KENYA has announced plans to partner with Djibouti to construct the country’s fifth submarine cable at a cost of $59 million.
According to the Director of Shared Services at the ICT Authority Robert Mugo, the project, dubbed ‘the Djibouti Africa Regional Express (DARE), is aimed at powering an inclusive digital economy.
‘We have become a regional hub, the submarine connections helps to make sure that data moves in a more secure manner,’ said Mugo.
Improve Digital economy
The DARE is set to run from Djibouti to Mombasa and will complement the current subsea optical fibres SEACOM, Easts African Marine Cable System (TEAMS), Eastern African Submarine Cable System (EASsy) and Lion2 that links Madagascar to Kenya.

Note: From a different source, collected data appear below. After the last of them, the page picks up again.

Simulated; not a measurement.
{"formula": "MnNi5Rh4", "space_group": "C2/m", "property": "magnetocrystalline anisotropy and orbital moments", "method": {"name": "r²SCAN with spin–orbit coupling, by second variation with a local stand-in for r²SCAN's exchange–correlation kernel in the spins' response", "program": "dft", "known_error": "On 20 ferromagnetic metals in our tests, given their measured structures and orders, it had the measured easy direction for 15 and the anisotropy constant within a factor of two for 10, but another order can reverse its sign."}, "notes": ["Orbital moments are means over a site's atoms, within atomic spheres, in second variation, and positive where parallel to the atom's spin.", "The anisotropy field is 2K/M, the magnetic hardness is √(K/μ₀M²), and the bound on the energy product is for a coercivity as large as that field.", "The finest k-mesh has 2,688 points, with 78 empty bands and a smearing of 0.1 eV.", "The anisotropy is for 0 K, and includes the dipolar energy. We haven't tested the orbital moments against measurements.", "An element's sites are numbered as they come in the structure.", "The remaining notes are on the crystal's structure and ground state.", "r²SCAN can give a metal moments that are too large, or that the real one lacks, and can choose the wrong order."], "caution": "The crystal's structure or ground state is in some doubt; see the notes after the results.", "values": {"anisotropy_constant_MJ_per_m3": 1.4, "anisotropy_energy_meV_per_magnetic_atom": 0.18, "easy_axis": "[0.16 0 1]", "hard_axis": "[1 0 −0.56]", "direction_is_clear_of_the_k_point_error": true, "anisotropy_field_T": 3.5, "magnetic_hardness_parameter": 1.31, "bound_on_the_energy_product_kJ_per_m3": 204, "spin_magnetisation_T": 1.01, "orbital_moments_μB": {"spins along [0.16 0 1]": {"Mn": 0.013, "Ni1": 0.045, "Ni2": 0.068, "Ni3": 0.053, "Rh1": 0.036, "Rh2": 0.041}, "spins along b": {"Mn": 0.015, "Ni1": 0.061, "Ni2": 0.059, "Ni3": 0.042, "Rh1": 0.041, "Rh2": 0.038}}}, "structure": {"cell": {"a": 13.252, "b": 3.668, "c": 5.192, "beta": 101.78}, "sites": [["Mn", "2a", 0, 0, 0], ["Ni", "2c", 0, 0, 0.5], ["Ni", "4i", 0.1992, 0, 0.5998], ["Ni", "4i", 0.4002, 0, 0.2047], ["Rh", "4i", 0.2015, 0, 0.1037], ["Rh", "4i", 0.4005, 0, 0.6863]], "relaxed_in": "r²SCAN", "starting_structure": "a calculated one from the Alexandria database"}, "ground_state": {"method": "r²SCAN", "program": "dft", "energy_above_hull_meV_per_atom": 58, "magnetic_order": "ferromagnetic"}, "notes_on_the_results": {"notes": ["Spin–orbit coupling is added to the collinear state by second variation. In r²SCAN the spin moments within atomic spheres are Mn 3.66, Ni1 0.91, Ni2 0.96, Ni3 0.88, Rh1 0.73, Rh2 0.70 μB. The magnetic atoms are taken to be those of Mn, Ni1, Ni2 and Ni3.", "The easiest direction is [0.16 0 1]. Spins along b cost 0.179 meV per magnetic atom more, and along [1 0 −0.56], the hardest, 0.212. The barrier between the first two is K = 1.40 MJ/m³, to within about 0.05 from the k-points and their smearing.", "In meV per magnetic atom, the energy along b less that along [0.16 0 1] is made of +0.182 from spin–orbit coupling in second variation and −0.002 from the dipolar fields of every atom's moment (without a sample's shape). Half the change in each element's spin–orbit energy is Mn −0.002, Ni −0.153, Rh +0.333. That splits what two elements cause together equally between them, and would add up to the first part if second order were exact.", "The remaining notes are on the crystal's structure and ground state.", "The ground state leaves out spin–orbit coupling, which is strong on Rh, and can change or remove the moments, and with them the order and any gap."]}, "run_times": {"this_property": ["r²SCAN single point with force-theorem magnetic anisotropy, 2 runs (10 atoms, 336 k-points, spin-polarised): 1.9 min and 5.2 min (2,688-point k-mesh for the non-self-consistent bands) on 16 vCPUs (Intel Xeon).", "pymatgen, Ewald sums of magnetic dipoles: 1 s on 4 vCPUs (AMD EPYC).", "Together these used 1.9 vCPU-hours."]}}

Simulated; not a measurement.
{"formula": "Ba3AlSn2", "space_group": "Pnma", "property": "Mössbauer parameters", "of": {"nucleus": "119Sn"}, "method": {"name": "r²SCAN", "program": "dft", "known_error": "In our tests its isomer shifts missed 27 measured ones by 0.12 mm/s on average, and its splittings were typically a quarter off, and too large for tin(II)."}, "notes": ["The parameters are for atoms at rest. Velocities are for the γ ray of 23.87 keV. The splitting has the sign of eQVzz, for the excited level's tabulated quadrupole moment Q of −132 mb (Stone, IAEA, INDC(NDS)-0833, 2021). A site's number counts its element's sites in the structure's order.", "The hyperfine field rests on the calculated magnetic order, leaves out its orbital and dipolar parts, and isn't given as a value. At Sb in Pd₂MnSb it was 15% too large (Phys. Rev. C 13, OSTI 7362589).", "The isomer shift is against CaSnO₃ or SnO₂, from the density at the nucleus by a straight line that is fitted to the measured shifts of 27 sites. How well it ranks similar crystals hasn't been tested.", "Spin–orbit coupling is left out, which can move the gradients at and beside Sn. In our tests it moved some heavy elements' by next to nothing, and Bi's in Bi₂Se₃ by over half.", "The gradients are those of the magnetic state, whose order, uneven filling of the orbitals or slight distortion can give a site a gradient or an asymmetry that the structure's symmetry forbids."], "caution": "The crystal's structure or ground state is in some doubt; see the notes after the results.", "structure": {"cell": {"a": 13.806, "b": 4.844, "c": 14.174}, "sites": [["Ba", "4c", 0.0708, 0.25, 0.1169], ["Ba", "4c", 0.1936, 0.25, 0.7989], ["Ba", "4c", 0.3784, 0.25, 0.0564], ["Al", "4c", 0.1415, 0.25, 0.3599], ["Sn", "4c", 0.3003, 0.25, 0.4808], ["Sn", "4c", 0.4595, 0.25, 0.8173]], "relaxed_in": "r²SCAN", "starting_structure": "a calculated one from the Alexandria database"}, "values": {"sites": {"Sn1": {"isomer_shift_mm_per_s": 1.96, "quadrupole_splitting_mm_per_s": 1.23, "Vzz_1e21_V_per_m2": -13.8, "asymmetry": 0.67, "Vzz_axis": "along b", "contact_hyperfine_field_T": null}, "Sn2": {"isomer_shift_mm_per_s": 1.92, "quadrupole_splitting_mm_per_s": -1.11, "Vzz_1e21_V_per_m2": 12.9, "asymmetry": 0.48, "Vzz_axis": "along b", "contact_hyperfine_field_T": null}}, "mean_isomer_shift_mm_per_s": 1.94}, "ground_state": {"method": "r²SCAN", "program": "dft", "energy_above_hull_meV_per_atom": 55, "magnetic_order": "antiferromagnetic"}, "notes_on_the_results": {"notes": ["At Sn1 the calculation gives a contact hyperfine field of −2.3 to +2.3 T, counted as positive along the crystal's net spin moment.", "At Sn2 the calculation gives a contact hyperfine field of −0.2 to +0.2 T, counted as positive along the crystal's net spin moment.", "By Löwdin's projections, Sn1's valence shell holds 1.37 s and 3.16 p electrons, of which the p orbital along the axis of Vzz holds 1.14 electrons, and the two across it 1.01 each on average; Sn2's valence shell holds 1.35 s and 3.09 p electrons, of which the p orbital along the axis of Vzz holds 0.88 electrons, and the two across it 1.10 each on average. These counts move charge from anions to cations, so they compare only between sites with like neighbours, and to about 0.03 electron. In our tests such counts followed large changes of a gradient, but not always those of about 10%. In a few test crystals an s electron was worth about +3.6 mm/s of shift, and a p electron −0.4.", "The remaining notes are on the crystal's structure and ground state.", "Only some starts reach its moments, and DFT often gives such a metal moments that the real one lacks, so this one's may not be real."]}, "run_times": {"this_property": ["r²SCAN single point with electric field gradients, 2 runs (48 atoms, spin-polarised): 7.1 min (36 k-points) and 11 min (54 k-points) on 16 vCPUs (Intel Xeon).", "r²SCAN single point (48 atoms, 54 k-points, spin-polarised): 20 min on 16 vCPUs (Intel Xeon).", "Together these used 10 vCPU-hours."]}}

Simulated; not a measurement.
{"formula": "Mg2ScMoO6", "space_group": "P1", "property": "electric field gradients and quadrupole couplings", "method": {"name": "r²SCAN+U (U = 2.7 eV on Mo)", "program": "dft", "known_error": "In our tests on 74 crystals, none a known magnet or with a U, 83 quadrupole couplings lay typically 10% from the measured ones, but small ones can be far off, and in four salts with nearly degenerate d orbitals Fe's Mössbauer splittings were mostly 1.6 to 3 times too large."}, "notes": ["The gradients are for atoms at rest. Vzz is the tensor's principal value of largest size. A coupling is the size of eQVzz/h, for the isotope's tabulated quadrupole moment Q (Stone, IAEA, INDC(NDS)-0833, 2021). A site's number counts its element's sites in the structure's order.", "The gradients are those of the magnetic state, whose order, uneven filling of the orbitals or slight distortion can give a site a gradient or an asymmetry that the structure's symmetry forbids. Where it makes a site's atoms differ, the largest is given. An NQR line leaves out the hyperfine field of that order, which would split it.", "The remaining notes are on the crystal's structure and ground state.", "The gap in r²SCAN+U may be too narrow, but a U on Mo or W can also open a gap in a crystal that is really a metal.", "r²SCAN+U can choose the wrong magnetic order, or give one to a crystal that really has none.", "A U can give moments to a compound with one d electron that really has none, as it does the metal SrVO₃, and VO₂, whose ions really pair."], "caution": "Some of these results are doubtful; see the notes after them.", "values": {"sites": {"Mg1": {"Vzz_1e21_V_per_m2": 1.0, "asymmetry": 0.22, "isotope": "25Mg", "quadrupole_coupling_size_MHz": 4.82, "highest_NQR_line_MHz": 1.43}, "Mg2": {"Vzz_1e21_V_per_m2": -0.69, "asymmetry": 0.76, "isotope": "25Mg", "quadrupole_coupling_size_MHz": 3.34, "highest_NQR_line_MHz": 0.919}, "Sc": {"Vzz_1e21_V_per_m2": 2.73, "asymmetry": 0.32, "Vzz_axis": "at 76° to its shortest bond (to O)", "isotope": "45Sc", "quadrupole_coupling_size_MHz": 14.5, "highest_NQR_line_MHz": 3.08}, "Mo": {"Vzz_1e21_V_per_m2": 10.7, "asymmetry": 0.1, "isotope": "95Mo", "quadrupole_coupling_size_MHz": 5.68, "highest_NQR_line_MHz": 1.7}, "O1": {"Vzz_1e21_V_per_m2": 2.68, "asymmetry": 0.68, "isotope": "17O", "quadrupole_coupling_size_MHz": 1.66, "highest_NQR_line_MHz": 0.462}, "O2": {"Vzz_1e21_V_per_m2": -4.45, "asymmetry": 0.8, "isotope": "17O", "quadrupole_coupling_size_MHz": 2.75, "highest_NQR_line_MHz": 0.752}, "O3": {"Vzz_1e21_V_per_m2": 3.89, "asymmetry": 0.25, "isotope": "17O", "quadrupole_coupling_size_MHz": 2.41, "highest_NQR_line_MHz": 0.714}, "O4": {"Vzz_1e21_V_per_m2": -1.84, "asymmetry": 0.6, "isotope": "17O", "quadrupole_coupling_size_MHz": 1.14, "highest_NQR_line_MHz": 0.322}, "O5": {"Vzz_1e21_V_per_m2": 3.63, "asymmetry": 0.97, "isotope": "17O", "quadrupole_coupling_size_MHz": 2.24, "highest_NQR_line_MHz": 0.596}, "O6": {"Vzz_1e21_V_per_m2": 3.79, "asymmetry": 0.93, "isotope": "17O", "quadrupole_coupling_size_MHz": 2.35, "highest_NQR_line_MHz": 0.628}}}, "structure": {"cell": {"a": 5.16, "b": 5.182, "c": 5.53, "alpha": 62.11, "beta": 62.74, "gamma": 60.69}, "sites": [["Mg", "1a", 0, 0, 0], ["Mg", "1a", 0.4944, 0.5126, 0.5021], ["Sc", "1a", 0.7894, 0.7923, 0.6393], ["Mo", "1a", 0.2901, 0.306, 0.1204], ["O", "1a", 0.0919, 0.3983, 0.8323], ["O", "1a", 0.1786, 0.9259, 0.3203], ["O", "1a", 0.3876, 0.6948, 0.8248], ["O", "1a", 0.5521, 0.2087, 0.3146], ["O", "1a", 0.6764, 0.0984, 0.8289], ["O", "1a", 0.9053, 0.584, 0.3127]], "relaxed_in": "r²SCAN+U (U = 2.7 eV on Mo)", "starting_structure": "a calculated one from the Alexandria database"}, "ground_state": {"method": "r²SCAN+U", "program": "dft", "energy_above_hull_meV_per_atom": 50, "magnetic_order": "antiferromagnetic"}, "notes_on_the_results": {"notes": ["Where the asymmetry is near 1, Vzz's sign and axis say little.", "The remaining notes are on the crystal's structure and ground state.", "The electrons with a U may settle in several states, and this is the lowest that a search found in this cell."]}, "run_times": {"this_property": ["r²SCAN+U single point with electric field gradients (20 atoms, 196 k-points, spin-polarised): 84 s on 16 vCPUs (AMD EPYC)."]}}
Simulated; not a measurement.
{"formula": "Sc2NiP2", "space_group": "P6_3/mmc", "property": "optical response and colour of a metal", "method": {"name": "r²SCAN", "program": "dft", "known_error": "In our tests on 21 metals, its reflectance near 633 nm missed the measured one by 4 percentage points in the median, but by 19 to 28 in copper, TiN and AuAl₂, and in an earlier test by 38 in VN."}, "notes": ["The spectrum is that of independent particles, without local fields or spin–orbit coupling. The free electrons' damping isn't calculated, but taken as 0.1 eV. The transitions between bands are smeared by 0.1 eV, and their lifetimes, which would smooth peaks and dips, are left out.", "A reflectance is a flat surface's at normal incidence, and the colour is that of its mirror reflection in daylight. They and ε are means over polarisations. The film is free-standing and has that mean ε, and the sunlight is AM1.5G. The sphere is far smaller than the wavelength, and a value for a range is a mean over photon energy. The dip is the lowest clear local minimum from 390 to 750 nm, and its place is only rough.", "The lowest plasmon is taken as the first energy at which ε₁ rises through zero with an ε₂ under 2, or under 5 if that zero is sharp. The strongest peak of energy loss can lie far higher. Over 8 eV ε₁ often grazes zero, so the plasmon can be many eV wide, and another zero could have counted. Its energy hasn't been tested against measurement."], "values": {"unscreened_plasma_energy_of_free_electrons_eV": 2.74, "least_unscreened_plasma_energy_over_polarisations_eV": 1.88, "polarisation_of_plasmon_and_onset": "across c", "lowest_plasmon_eV": 17.78, "interband_onset_eV": null, "reflectance_percent": {"450 nm": 38, "550 nm": 43, "633 nm": 42, "650 nm": 42}, "permittivity_at_633_nm": {"ε1": 5.9, "ε2": 9.9}, "dip_in_reflectance": {"wavelength_nm": 430, "reflectance_percent": 37}, "interband_ε2": {"0.5 eV": 3.8, "0.75 eV": 17, "1 eV": 25, "1.25 eV": 25, "1.5 eV": 15, "2 eV": 9.5, "3 eV": 11, "5 eV": 8.8}, "colour_CIELAB": {"L*": 71, "a*": -2, "b*": 5, "C*": 6}, "sunlight_absorbed_by_an_opaque_piece_percent": 55, "daylight_through_a_10_nm_film_percent": 33, "width_of_hyperbolic_range_eV": 0.18, "absorption_of_a_small_sphere_in_water_um2_per_um3": {"400 to 700 nm": 14, "700 to 1350 nm": 6.5}, "mean_interband_ε2_from_800_to_2500_nm": 19}, "structure": {"cell": {"a": 3.794, "c": 13.083}, "sites": [["Sc", "4f", "1/3", "2/3", 0.6141], ["Ni", "2b", 0, 0, 0.25], ["P", "2a", 0, 0, 0], ["P", "2c", "1/3", "2/3", 0.25]], "relaxed_in": "r²SCAN", "starting_structure": "a calculated one from the Alexandria database"}, "ground_state": {"method": "r²SCAN", "program": "dft", "energy_above_hull_meV_per_atom": 19, "magnetic_order": "none"}, "notes_on_the_results": {"notes": ["The free electrons' plasma energy is 2.74 eV (3.1 across c and 1.9 along c). The plasmon is given for light polarised across c, where the crystal conducts best. That polarisation's ε₁ first rises through zero at 0.64 eV, but with an ε₂ of 12 that is too damped to count as a plasmon. The lowest zero that is sharp, or has little loss, is the plasmon at 17.78 eV.", "Up to 8 eV, the mean ε₂ of the transitions between bands has local peaks of 27 at 1.1 eV and 15 at 2.4 eV. For light polarised across c, the ε₂ of the transitions between bands is already over 1 at 0.3 eV, the lowest energy that is looked at, so no onset is given. A clear window, in which it stays under 1 just above the plasmon, is looked for only where the plasmon lies under 5 eV.", "At 633 nm, by axis, ε is 11 + 8.3i across c and −4.6 + 13i along c. Depending on the polarisation, it reflects 36% across c and 55% along c, a contrast of 20 points by the unrounded values.", "Between 0.5 and 5 eV, a small sphere of it in water absorbs with its most prominent peak at 1.60 eV, where its cross-section for each volume is 11 μm² per μm³ and ε is −2.2 + 15i for the polarisation that absorbs most. By 5 eV that cross-section has risen further, to 45. The sphere's plasmon needs ε₁ near −3.5 and a small ε₂.", "From 0.37 eV to 0.55 eV the crystal is hyperbolic: ε₁ is negative for one polarisation and positive for another, and in both larger in size than ε₂. The loss matters least at 0.44 eV, where ε is −38 + 19i across c and 19 + 5.1i along c. Its lower end is set by the positive ε₁, and just beyond it ε is 6.9 + 9.1i along c. Its upper end is set by the negative ε₁, and just beyond it ε is −9.3 + 11i across c."]}, "run_times": {"this_property": ["r²SCAN single point with independent-particle optics (10 atoms, 576 k-points, 132 bands, k·p interpolation between the k-points): 1.7 min on 4 vCPUs (AMD EPYC)."]}}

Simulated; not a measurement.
{"formula": "Sr4MgIn2", "space_group": "R-3m", "property": "relaxed structure and formation energy", "method": {"name": "r²SCAN", "program": "dft", "known_error": "On alloys and other crystals with few anions or none in our tests, it missed measured formation enthalpies by 0.05 eV per atom and volumes by 1.5% on average. Its competing phases and elements may have used any of our builds. Put on one zero, their energies agreed within 0.13 meV per atom in nine of ten, but about one magnetic run in fifty ended in another state."}, "notes": ["A learned potential took the relaxation's first steps, and DFT finished it. No distortion of lower symmetry was looked for, except any that an order of spins or orbitals brings, so the crystal may be unstable against one.", "The hull is built from a list of measured and predicted phases of these elements, in the same method. Most of those were relaxed by a learned potential and then loosely by DFT, which in a few left the potential's cell as it was.", "The states at the Fermi level are averaged over about 0.1 eV.", "A label such as Sr1 counts that element's sites, in the structure's order.", "The formation energy is relative to fcc Sr (ferromagnetic in r²SCAN, unlike the real metal; the moments lower that metal by about 8 meV per Sr atom), hcp Mg and tetragonal In.", "Our list of phases has no other structure of this formula, so none was compared."], "structure": {"cell": {"a": 5.741, "c": 28.119}, "sites": [["Sr", "6c", 0, 0, 0.1271], ["Sr", "6c", 0, 0, 0.3784], ["Mg", "3a", 0, 0, 0], ["In", "6c", 0, 0, 0.2546]], "relaxed_in": "r²SCAN", "before_relaxation": {"source": "a calculated one from the Alexandria database", "space_group": "R-3m", "cell": {"a": 5.764, "c": 28.128}, "sites": [["Sr", "6c", 0, 0, 0.1271], ["Sr", "6c", 0, 0, 0.3785], ["Mg", "3a", 0, 0, 0], ["In", "6c", 0, 0, 0.2545]]}}, "values": {"formation_energy_eV_per_atom": -0.339, "energy_above_hull_meV_per_atom": 50, "cohesive_energy_eV_per_atom": 2.29, "band_gap_eV": 0.0, "states_at_fermi_level_per_eV_per_atom": 0.81, "unenhanced_sommerfeld_coefficient_mJ_per_K2_per_mol_of_atoms": 1.92, "density_g_per_cm3": 3.75, "volume_Å3_per_atom": 38.22, "magnetic_order": "none", "list_of_orders": [{"order": "parallel spins", "energy_meV_per_magnetic_atom": -8.4}, {"order": "no moments", "energy_meV_per_magnetic_atom": 0}], "dimensions_of_bonding": 3, "is_polar": false, "nearest_neighbours_Å": {"Sr–In": 3.45, "Sr–Mg": 3.55}, "neighbours": {"Sr1": "1 Mg at 3.57 Å, 4 In at 3.58 Å and 6 Sr (3 at 3.99 and 3 at 4.04 Å)", "Sr2": "4 In (3 at 3.45 and 1 at 3.48 Å), 3 Mg at 3.55 Å and 3 Sr at 4.04 Å", "Mg": "8 Sr (6 at 3.55 and 2 at 3.57 Å)", "In": "8 Sr (3 at 3.45, 1 at 3.48 and 4 at 3.58 Å)"}, "shortest_distances_of_other_pairs_Å": {"Mg–In": 3.99}, "lowest_mixture_of_other_formulas": [{"formula": "Sr28In11", "space_group": "Imm2", "share_of_atoms": 0.506, "formation_energy_eV_per_atom": -0.388, "structure_is_from": "the Materials Project"}, {"formula": "Sr2MgIn", "space_group": "Cmcm", "share_of_atoms": 0.26, "formation_energy_eV_per_atom": -0.357, "structure_is_by_analogy": true}, {"formula": "SrMgIn", "space_group": "P4/nmm", "share_of_atoms": 0.234, "formation_energy_eV_per_atom": -0.428, "structure_is_by_analogy": true}], "energy_above_that_mixture_meV_per_atom": 50}, "notes_on_the_results": {"notes": ["This is the lowest state found from seven collinear starts. The list's distances and energies, per In, are from rougher runs with fewer k-points, on the structure relaxed from parallel spins. With the two compared states relaxed and with the full k-points, the lowest of them loses its moments."]}, "run_times": {"relaxation_and_ground_state": ["The learned potential PET-MAD, first guess at the structure, which DFT may not use (7 atoms): 12 s on 4 vCPUs (AMD EPYC).", "r²SCAN single point, 6 runs (7 atoms): from 5 s (108 k-points, light settings) to 30 s (108 k-points, spin-polarised, light settings) on 4 vCPUs (AMD EPYC), summing to 83 s.", "r²SCAN single point, 4 runs (14 atoms, spin-polarised, light settings): from 7 s (98 k-points) to 13 s (54 k-points) on 16 vCPUs (AMD EPYC), summing to 42 s.", "r²SCAN relaxation, 5 runs (7 atoms): from 12 s (392 k-points, 4 steps) to 29 s (392 k-points, spin-polarised, 4 steps) on 16 vCPUs (AMD EPYC), summing to 1.9 min.", "r²SCAN single point with band energies (7 atoms, 196 k-points, bands at 98 k-points): 10 s on 16 vCPUs (Intel Xeon).", "Together these used 51 vCPU-minutes."]}}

One of the cables will run from Pakistan in Asia to Mombasa, then through the Suez Canal to Egypt and Europe. According to Kenya’s Digital Economy blueprint, it is estimated that the digital economy will be worth $23 trillion by 2025 and that returns on ICT Investment will be 6.7 times higher than other sectors.
The 2019 Kenya National Economic Survey report shows the value of the ICT sector expanded by 12.9 percent from $3trillion in 2017 to $4trillion in 2018, driven by growth in the digital economy.
Mugo said that DARE marine survey has already been completed, construction contract awarded and that the Djibouti government is at the stage of finalising who will put in what and what shares they will get. While Kenya has four submarine cables, Djibouti has nine, opening wider access of Kenyan network.
Additionally, the government t will launch 9,100 kilometres of fibre next month valued at $198 million. At least 8,000 km of the fibre has been laid so far under the National Optical Fibre Backbone Infrastructure project and other inter-county optical fibre installations. The fibre will be connected to more than 10,000 health facilities across the country and other government institutions to ease access to government services.